Re: [PATCH v9 5/6] signal: define the field siginfo.si_xflags

Peter Collingbourne <pcc@xxxxxxxxxx> · Tue, 25 Aug 2020 13:08:35 -0700

On Tue, Aug 25, 2020 at 7:47 AM Dave Martin <Dave.Martin@xxxxxxx> wrote:
>
> On Mon, Aug 24, 2020 at 06:27:51PM -0700, Peter Collingbourne wrote:
> > On Mon, Aug 24, 2020 at 7:03 AM Dave Martin <Dave.Martin@xxxxxxx> wrote:
> > >
> > > On Wed, Aug 19, 2020 at 06:37:25PM -0700, Peter Collingbourne wrote:
> > > > On Wed, Aug 19, 2020 at 8:40 AM Dave Martin <Dave.Martin@xxxxxxx> wrote:
> > > > >
> > > > > On Mon, Aug 17, 2020 at 08:33:50PM -0700, Peter Collingbourne wrote:
> > > > > > This field will contain flags that may be used by signal handlers to
> > > > > > determine whether other fields in the _sigfault portion of siginfo are
> > > > > > valid. An example use case is the following patch, which introduces
> > > > > > the si_addr_ignored_bits{,_mask} fields.
> > > > > >
> > > > > > A new sigcontext flag, SA_XFLAGS, is introduced in order to allow
> > > > > > a signal handler to require the kernel to set the field (but note
> > > > > > that the field will be set anyway if the kernel supports the flag,
> > > > > > regardless of its value).

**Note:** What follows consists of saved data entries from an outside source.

First-principles data

unmodified cobalt (0001), ordered monolayer of the amine C18H39N (R-NH2 → RNH2*, R = octadecyl), 3.81 molecules per nm², 1 per cell / rev-vdW-DF2 (remark: not checked against measurements; uncertain by about 0.2 μB) / ΔM_spin of the FM slab upon adsorption -0.2 μB per molecule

DFT results

Crystal  Symmetry  Functional  Phonon mean free path at 50% cumulative lattice thermal conductivity at 300 K (BTE, r2SCAN+U) [nm]  Four-phonon scattering fraction for heat-carrying modes at 300 K from the Boltzmann transport equation with r2SCAN+U [%]
Rh2O3(II)-type Fe2O3  Pbcn  r2SCAN+U  39.2  4.2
Calculated properties

AgAsS2 (P21) | r²SCAN shifted to the HSE06 gap | refractive index at long wavelengths: 2.90 | electronic permittivity: 8.40 | refractive index at 589 nm: 3.34 | birefringence at long wavelengths: 0.335 | birefringence at 589 nm: 0.586 | onset of direct absorption at 1 per μm: 2.05 eV; vs experimental value: AgAsS2 (smithite, C2/c): refractive index = 3.27 (at 589 nm, uncertainty 0.09, strongly birefringent); AgAsS2 (trechmannite, R-3): size of the birefringence = 0.05 (at 589 nm)
Zn3Li4KF12 (#204) | r²SCAN | nearest neighbours (Zn–F): 1.91 Å | nearest neighbours (Li–F): 2.00 Å | nearest neighbours (K–F): 2.74 Å
KYBeF6 (P21/m) | r²SCAN | mean electron mass: 0.85 m_e
C19H13BrO2 (P21) | r²SCAN+rVV10 | energy of formation: -0.09 eV/atom
Ni21Sb2P6 (#225) | r²SCAN | interband ε2 (3 eV): 14 | interband ε2 (5 eV): 6.8
NbTa4Hf (#164) | r²SCAN | states at the Fermi level per eV per atom of its element (Hf 5d): 1.14 | states at the Fermi level per eV per atom of its element (Ta 5d): 1.15 | states at the Fermi level per eV per atom of its element (Nb 4d): 1.14
Pd5Ag3 (Fmmm) | r²SCAN | nearest neighbours (Pd–Pd): 2.76 Å | nearest neighbours (Pd–Ag): 2.77 Å
C10H10F4N3NbO (#9) | r²SCAN+rVV10 | computed least direct gap: 3.14 eV
Y3Sc4 (C2/m) | r²SCAN | magnetisation: 0.032 T | spin polarisation at Fermi level: -12 %
PuGaSrO5 (#15) | HSE06 | computed least direct gap: 2.71 eV
Ga3O3N (R-3m) | r²SCAN shifted to the HSE06 gap | refractive index at 589 nm (across c): 2.04 | refractive index at 589 nm (along c): 2.08
LaFe2Al (Pmma) | r²SCAN | plasma frequency: 2.19 eV | rms Fermi velocity: 2.41 ×10⁵ m/s | resistivity times mean free path: 28.5 ×10⁻¹⁶ Ω m² | lowest plasma frequency: 1.15 eV | highest plasma frequency: 3.05 eV | resistivity times mean free path along best axis: 15.6 ×10⁻¹⁶ Ω m²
DFT results

Formula  Space group  Functional  Drude plasma energy ħΩ_p [eV]  RMS Fermi velocity [×10⁵ m/s]  ρλ [×10⁻¹⁶ Ω m²]  ħω_p,min [eV]  Maximum plasma frequency [eV]  Product of resistivity and electron mean free path along the most favourable axis [×10⁻¹⁶ Ω m²]
Ti3Zn2Al2  Cmmm  DFT-r2SCAN  2.36  2.55  24.4  1.41  3.15  14.6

Computed values

orthorhombic La3InTe2 (Immm, No. 71) by r2SCAN → magnetic moment per atom 0.00 Bohr magnetons per atom
rhombohedral Y2Nb2C3 (R-3m, No. 166) by r2SCAN → magnetic moment per atom 0.00 Bohr magnetons per atom
Sr5Cr5O14 (R-3m) by r2SCAN → magnetic moment per atom 0.00 Bohr magnetons per atom
cubic DyCu4Ag (F-43m, No. 216) by r2SCAN (remark: 4f moments left out) → magnetic moment per atom 0.00 Bohr magnetons per atom; vs measured: saturation moment per atom = 1.47 μB (AuBe5 type, polycrystal, 4.2 K, extrapolated to infinite field, Faraday magnetization)
cubic Fe3Sn (Pm-3m, No. 221) by r2SCAN → magnetic moment per atom 1.98 Bohr magnetons per atom; vs measured: Fe3Sn (P63/mmc): saturation moment per atom = 1.7 μB (single crystal, 2 K, SQUID magnetometry)
tetragonal AgCu7P8N16 (I-4, No. 82) by B3LYP → magnetic moment per atom 0.00 Bohr magnetons per atom
monoclinic Pb8Ti15GeO48 (Cm, No. 8) by B3LYP → magnetic moment per atom 0.00 Bohr magnetons per atom
triclinic Cu16InGa15Te16S16 (P1, No. 1) by HSEsol → magnetic moment per atom 0.00 Bohr magnetons per atom
orthorhombic Mo2Cr (Cmcm, No. 63) by r2SCAN → magnetic moment per atom 0.00 Bohr magnetons per atom
tetragonal Cu3SiO4 (I-42m, No. 121) by r2SCAN+U → magnetic moment per atom 0.00 Bohr magnetons per atom
alumotantite (aluminium tantalate) by HSE06 → magnetic moment per atom 0.00 Bohr magnetons per atom
GdSbI6 (R3) by r2SCAN+rVV10 (remark: the magnetic order is undecided) → magnetic moment per atom 0.88 Bohr magnetons per atom
monoclinic Ba(SCN)2 (barium thiocyanate) (C2/c, No. 15) by HSE06 → magnetic moment per atom 0.00 Bohr magnetons per atom
β-cristobalite silicon dioxide (Fd-3m, No. 227) by r2SCAN → magnetic moment per atom 0.00 Bohr magnetons per atom
DyFe2Al (P-3m1) by r2SCAN (remark: 4f moments left out) → magnetic moment per atom 1.07 Bohr magnetons per atom
Ca16NiSi7O32 (Cm) by r2SCAN (remark: the magnetic order is undecided) → magnetic moment per atom 0.07 Bohr magnetons per atom
monoclinic RbAuS3 (C2/c, No. 15) by r2SCAN → magnetic moment per atom 0.00 Bohr magnetons per atom
tetragonal Pm4HgSe3 (I4/mmm, No. 139) by r2SCAN (remark: 4f moments left out) → magnetic moment per atom 0.00 Bohr magnetons per atom
CuSn2Sb3 (Cm) by r2SCAN+rVV10 → magnetic moment per atom 0.00 Bohr magnetons per atom
orthorhombic Sr3AlSb3 (Cmce, No. 64) by r2SCAN → magnetic moment per atom 0.00 Bohr magnetons per atom
tetragonal ScAg4 (I4/m, No. 87) by r2SCAN → magnetic moment per atom 0.00 Bohr magnetons per atom
orthorhombic Ti11Co4Ga9 (Cmmm, No. 65) by r2SCAN (remark: the magnetic order is undecided) → magnetic moment per atom 0.06 Bohr magnetons per atom
Ni6SnSb (Pmm2) by r2SCAN → magnetic moment per atom 0.00 Bohr magnetons per atom
orthorhombic PtGeS (Pca21, No. 29) by HSE06 → magnetic moment per atom 0.00 Bohr magnetons per atom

When a free-standing rutile (P42/mnm) TiO2(101) slab with 6 cation layers (2×1 cell, with 3 H2O taken up on each face per 50 Å² cell) is calculated with one-shot HSE06 on r2SCAN+rVV10 orbitals and geometries (remark: not checked against measurements; these methods wrongly put other TiO2 phases below rutile), the energy relative to the bulk rutile (P42/mnm) phase and free H2O at 0 K is 2.5 meV per cation.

Crystal	System	Functional	Remark	Result
(101)-oriented alpha-cristobalite SiO₂ with 4.9 surface NH₂ sites per nm²	band of the wag of NH2 bonded to Hf and Si (the higher in wavenumber of 2 such; one mode per cell) at the reacting site after the step N-H* + HfCl4 → N-HfCl3* + HCl, cell covering 1.6 square nanometres	HSE06-D3(BJ)	such values missed their lab check in r2SCAN+rVV10; one of several forms of this termination; the product may have lower forms	harmonic wavenumber 978 cm-1
(2×1)-reconstructed Si(100) surface with each dimer atom capped by a single H	band of the antisymmetric deformation of CH3 bonded to Si (6 modes per cell) at the reacting site after the step Si-H* + SiMe3(NMe2) → Si-SiMe3* + HNMe2, cell covering 1.2 square nanometres	rev-vdW-DF2	the product may have lower forms	harmonic wavenumber (intensity-weighted mean) 1399 cm-1
(1̄11) facet of monoclinic HfO₂ hydroxylated to 2.3 terminal and 2.3 bridging OH sites per nm²	band of the umbrella of CH3 bonded to O (3 modes per cell) at the reacting site after the step O-H* + Hf(OMe)4 → O-Hf(OMe)3* + MeOH, cell covering 1.3 square nanometres	PBEsol	such values missed their lab check in r2SCAN+rVV10; the product may have lower forms	harmonic wavenumber (intensity-weighted mean) 1391 cm-1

- Na2MgZrSe4 (space group P2/m), +1% biaxial strain in the (010) plane: r²SCAN volume per atom 23.4 Å3/atom
- SrCuSn2Si (space group I4mm, #107): GGA-PBEsol volume per atom 22.4 Å3/atom
- WNbRuCu (space group P2/m): BEEF-vdW volume per atom 15.1 Å3/atom
- MgSc3Ru2 (space group P4/mmm): HSE volume per atom 18.9 Å3/atom
- HgZn3STe3 (space group P3m1): HSE volume per atom 28.2 Å3/atom
- K2ZnGeCl6 (space group R3, #146), +3% biaxial strain in the (10-10) plane: HSE volume per atom 35.1 Å3/atom
- Nb2C (space group P-3m1, #164): MS1 volume per atom 14.0 Å3/atom
- LaYNi8Ge2 (space group Immm, #71): r²SCAN volume per atom 14.1 Å3/atom
- anti-Ruddlesden–Popper Ca4As2O (space group I4/mmm, #139): GGA-PBEsol volume per atom 22.0 Å3/atom
- In2Al5As4Sb3 (space group R3m, #160): PET-MAD-S 1.6 (machine-learned potential) volume per atom 27.1 Å3/atom
- HfZrW2V4Ge4 (space group I4mm): PET-OMat-S (machine-learned potential) volume per atom 15.7 Å3/atom
- Si2GeSn (space group P3m1), -2% biaxial strain in the (10-10) plane: GGA-PBEsol volume per atom 23.2 Å3/atom
- SnGe7C4 (space group P3m1, #156): GFN1-xTB (tight binding) volume per atom 16.5 Å3/atom
- ZrNb3 (space group Fm-3m, #225): OFR2 volume per atom 18.6 Å3/atom
- HgInPTe (space group R3m), +3% biaxial strain in the (10-10) plane: HSE volume per atom 31.1 Å3/atom
- BaSrTiTe4 (space group P21/m, #11): optB88-vdW volume per atom 37.1 Å3/atom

Computed values

HLE17 run on Al4GeSiO10 (Amm2) finished: calculated largest eigenvalue gap in the neighborhood of the Fermi level = 5.059 eV, calculated HOMO-LUMO gap = 5.059 eV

In combination with the previous patches,
> > > > > > this allows a userspace program to determine whether the kernel will
> > > > > > set the field.
> > > > > >
> > > > > > Ideally this field could have just been named si_flags, but that
> > > > > > name was already taken by ia64, so a different name was chosen.
> > > > > >
> > > > > > Alternatively, we may consider making ia64's si_flags a generic field
> > > > > > and having it appear at the end of _sigfault (in the same place as
> > > > > > this patch has si_xflags) on non-ia64, keeping it in the same place
> > > > > > on ia64. ia64's si_flags is a 32-bit field with only one flag bit
> > > > > > allocated, so we would have 31 bits to use if we do this.
> > > > >
> > > > > For clarity, is the new si_xflags field supposed to be valid for all
> > > > > signal types, or just certain signals and si_codes?
> > > >
> > > > It is intended to be valid for all signal types that use the _sigfault
> > > > union member of siginfo. As listed in siginfo.h these are: SIGILL,
> > > > SIGFPE, SIGSEGV, SIGBUS, SIGTRAP, SIGEMT.
> > >
> > > SIGSYS is similar to SIGILL, is that included also?
> >
> > I think that SIGSYS is covered by a separate _sigsys union member.
> >
> > > > > What happens for things like a rt_sigqueueinfo() from userspace?
> > > >
> > > > Hmm. Let's enumerate each of these things, which I believe are all of
> > > > the call sites of the function copy_siginfo_from_user and related
> > > > functions (correct me if I'm wrong):
> > > >
> > > > - ptrace(PTRACE_SETSIGINFO)
> > > > - pidfd_send_signal
> > > > - rt_sigqueueinfo
> > > > - rt_tgsigqueueinfo
> > > >
> > > > We can handle the last three by observing that the kernel forbids
> > > > sending a signal with these syscalls if si_code >= 0, so we can say
> > > > that the value of si_xflags is only valid if si_code >= 0.
> > >
> > > Hmmm, that's what the code says (actually >= 0 or SI_TKILL), but it's
> > > illogical.  Those are user signals, so there's no obvious reason why
> > > userspace shouldn't be allowed to generate their siginfo.  It would
> > > probably be better for the kernel to police si_pid etc. in the SI_USER
> > > and SI_TKILL cases rather than flatly refusing, but I guess that's a
> > > discussion for another day.
> > >
> > > I guess the combination of SI_FROMKERNEL() and the signal number being a
> > > known fault signal if probably sufficient for now.
> >
> > In v10 I ended up adding a comment saying that si_xflags is only valid
> > if 0 <= si_code < SI_KERNEL (the SI_KERNEL part was due to my
> > discovery of kernel code that was calling force_sig(SIGSEGV) where
> > force_sig uses the _kill union member). Your comment about SI_USER
>
> Although it's been there a long time, is this a bug?
>
> sigaction(2) says that SI_KERNEL can be reported for any signal, but
> doesn't say how/why.  It also says that si_addr is [unconditionally]
> valid for [kernel-generated] SIGSEGV.  ([] are my insertions).
>
> While it may be reasonable to expect userspace code to filter out user
> signals before assuming that siginfo fields are value, requiring user
> code to check for specific si_codes is a bit nastier.
>
> I rather suspect that little or no code out there is explicity checking
> for SI_KERNEL before assuming that si_addr etc. are valid today.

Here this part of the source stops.